Rum, made the way it always has been in Havana.

But now this Cuban liquor is headed for global markets, much to Washington's displeasure.

A subsidiary of European drinks giant Diageo has teamed up with state-run distillery Cuba Ron.

Together they will market its Santiago de Cuba rum - considered the island's best by locals.

That's in defiance of tightening U.S. sanctions.

Back in May, Donald Trump enabled U.S. citizens to bring lawsuits against companies profiting from property taken from them after Cuba's 1959 revolution.

The provision of the so-called Helms Burton Act had been suspended by previous U.S. presidents.

Santiago rum is made by a once privately-owned distillery that was nationalised.

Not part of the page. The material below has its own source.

formula  theory  ideal work of separation (W_sep) [J/m^2]  minimum atom–atom distance between film and substrate [Å]  interface dipole [eV]
cubic GaP(110) deposited on ilmenite-type CaSnO₃(011̄2)  r²SCAN+rVV10  1.23  1.91  1.76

But the joint venture with Diageo aims to sidestep trouble: (SOUNDBITE) (Spanish) GENERAL DIRECTOR OF JOINT VENTURE FOR RON SANTIAGO S.A., LUCA CESARANO, SAYING: "The Diageo subsidiary that is part of this business and the joint venture will not work or interact with any company in the Diageo group which operates in, is based in, or registered in the United States." Santiago de Cuba will rival Havana Club, marketed by France's Pernod Ricard under a similar arrangement.

But U.S. drinkers with a taste for rum will have to head overseas to get a drop of Cuba's latest export.